Exit polls have projected that Greece’s former majority socialist party has been pushed down to third place in the country’s parliamentary elections, with no definitive frontrunner and no party gaining enough votes to form a government.

The left-wing PASOK party saw its share of the vote fall to 14-17 per cent from 43.9 per cent on Sunday, according to the poll, commissioned by four major television stations and carried out by three polling agencies.

The conservative New Democracy party (ND) mustered the most votes with 17-20 per cent of the vote, but it was not sufficient to give it absolute majority and was down from 33.5 per cent at the 2009 election.

Al Jazeera’s Barnaby Phillips, reporting from Athens, said: “On the face of it, this seems like massive repudiation of Greece’s political establishment.” 
 
While the two pro-austerity parties suffered major losses, the leftist Syriza party, which opposed European Union-IMF reforms, jumped to second place after scoring 15.5-18.5 per cent of the vote, up from 4.6 per cent three years ago.
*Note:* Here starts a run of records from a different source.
Calculated properties

Compound	Symmetry	System	Functional	Remark	Result	experiment
CaAl2Si2	P-3m1	-	LDA	doubtful: it includes the strain energy of another functional's geometry	E_form -0.35 eV per atom	-
MoN	-	slab cut parallel to the (11-20) plane, approximately 7 Å thick, with V on the outermost Mo sites	PBE	-	calculated electronic band gap 0.00 eV	-
Hf2CN	C2/m	-	PBE	-	unit-cell parameter a 10.79 Å; length of lattice vector b 3.256 Å; cell length c 5.635 Å; D_calc 13.05 g cm⁻³; mean NN distance 2.285 Å; β (conventional cell) 100.0 degrees	-
Ag2CuSn	P21/m	-	PBE	-	volume per atom 17.9 Å3/atom	-
TaNb2N3	R32	-	PBE	-	unit-cell parameter a 5.123 Å; cell length c 8.664 Å; D_calc 10.34 g cm⁻³; mean NN distance 2.231 Å; shortest interatomic distance 2.230 Å	-
B1 KF	-	(110) face, t_film = 5.6 Å	PBE+D3(BJ)	doubtful: it includes the strain energy of another functional's geometry	surface energy per unit area 0.58 J/m²	-
HfO2	-	slab cut parallel to the (100) plane, thickness: approx. 9 Å	revTPSS	-	CBM depth below vacuum 1.60 eV	-
WMo	Cmmm	(100) face, t_film = 9.5 Å	rVV10	-	density of electronic states g(E) within roughly 0.2 eV on either side of the Fermi level 1.045 states/eV per atom	-
VPtNi	Imm2	(010) surface, 5.5 Å film	PBE	-	mean NN distance 2.517 Å; geometric slab thickness excluding atomic radii 3.699 Å; shortest interatomic distance 2.494 Å	-
hcp Ru	P63/mmc	-	PBE	-	volume per atom 13.7 Å3/atom	volume 13.57 Å³/atom (diffraction)
Ti3Co3Ge2Si	P3	neutral C in an interstitial position (C_i), 27-atom cell, chemical potentials of the pure elements	r2SCAN	doubtful: it includes the strain energy of another functional's geometry	formation energy E_f 1.00 eV	-
Sc2InY2N5	Immm	-	PET-MAD-S 1.6 (machine-learned potential)	-	E_form -1.64 eV per atom	-
AgP2	P21/c	(001) face, t_film = 7.1 Å	PBEsol	doubtful: the gap is so narrow that the bands may be crossed or inverted	calculated lowest direct band-gap energy E_dir 0.228 eV	-
GaSe	P63/mmc	(11-20) surface, 3.8 Å film	PBE	-	density of electronic states g(E) within roughly 0.4 eV on either side of the Fermi level 0.418 states/eV per atom	-
AlBAs2	R3m	(11-20) face, t_film = 9.2 Å	PBE	-	surface energy per unit area 0.52 J/m²	-
GaAlP2	P3m1	(11-20) face, t_film = 11.5 Å	LDA	-	CBM depth below vacuum 4.15 eV	-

Golden Dawn, a neo-Nazi party, was also set to enter parliament for the first time in nearly 40 years, notching up 6-8 per cent of the vote.

The communist KKE party scored 7.5-9.5 per cent, compared to 7.5 per cent in 2009, the exit polls showed.

Coalition talks

Both PASOK and ND have said they want the “troika” of the European Union, International Monetary Fund and European Central Bank to cut Greece more slack in their two bailout deals worth $314bn.

But with voters angry at the austerity cuts demanded in response, many of the smaller parties, including Syriza, want to put an end to the agreements, while KKE wants Greece to leave the eurozone.

Voters angered by two years of austerity measures in return for the bailouts have deserted the main parties in massive numbers, turning instead to a series of smaller parties.

If no party wins enough votes to form a government, whichever party wins the most votes will have to seek a coalition with rivals. The first party will have three days in which to conduct coalition negotiations.

If it fails, the mandate will go to the second party for a further three days, and then on to the third party.

If no coalition emerges, then the country will have to go to another election, a prospect which has alarmed Greece’s international creditors.

Greece must take yet more austerity measures next month to ensure it meets fiscal targets laid out in its international bailout and to ensure the rescue loan funds keep flowing.